Carbon dating measures the ratio of C14 to C12. This ratio doesn't start to change until they die, and are no longer renewing their carbon from the environment. Radiocarbon dating does provide an accurate date (although less accurate than dendro) for wooden items, and works with a wider range of samples.


That's for short lived organisms. Trees do not renew most of their carbon during their lifetime, cellular walls are created and very rarely destroyed.


There are measured ring-width chronologies from all over Europe. Years which are hot and dry give small amounts of tree growth; wetter years give more growth. The sequence of thick and thin rings correlates across large regions, allowing the dating of oak wood with a sufficient number of rings -- about 100 for good certainty. In many cases it is possible to identify a much finer location where trees were grown. While there is some correlation between (say) weather in Sweden and Germany, the correlation is much higher in nearby locations. It is often possible to locate wood to a specific forest just based on the ring widths.

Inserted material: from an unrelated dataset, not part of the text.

DFT results

We ran r2SCAN on the barium zinc tin selenide BaZnSn2Se6 in No. 1 and found that its formation energy is -0.9 eV atom⁻¹.

When Li2BaSiSe4 in Ama2 is calculated with HSEsol, the formation energy is -1.4 eV atom⁻¹.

the Swedish kingdom power peak of 17th century when it conquered almost all of the land around Baltic and deep into Poland and modern Ukraine correlates nicely with the Little Ice Age. To the south, south/east of Baltic that was the time of "Deluge" when among other things rows of bad harvest years weakened the economy/society/state. Effects of climate changes :)


I warmly recommend everyone visit the Vasa museum in Stockholm https://www.vasamuseet.se/en

Its a massive warship that capsized on her maiden voyage, and was raised in 1960s and is preserved in staggeringly amazing detail and completeness. Its absolutely gobsmackingly breathtaking :)


Very warmly recommended, an awesome museum.

I especially liked the story about the Vasa construction being an example of bad project management: If there's too much of a power difference between different actors, people might drown.


And once you leave wander over to Båthall 2 Sjöhistoriska a few minutes away for a small free museum full of beautiful old wooden boats.


Speaking of warmly: if you happen to visit in summer, dress more warmly than you normally would because the museum is fairly cold to better preserve the ship.


Visited this in 2008, on my backpacking adventures through Europe. Awesome place! We went in the Fall, Stockholm was beautiful, and great weather. Nice and cool for walking.


Amazing too, that the map in this article shows the ship was found directly across the water from the Vasa museum!

I second the Vasa recommendation. Absolutely fantastic.


On the heels of the release of "It" in theaters tomorrow, and "The Dark Tower" last month, this has been a great year for Stephen King!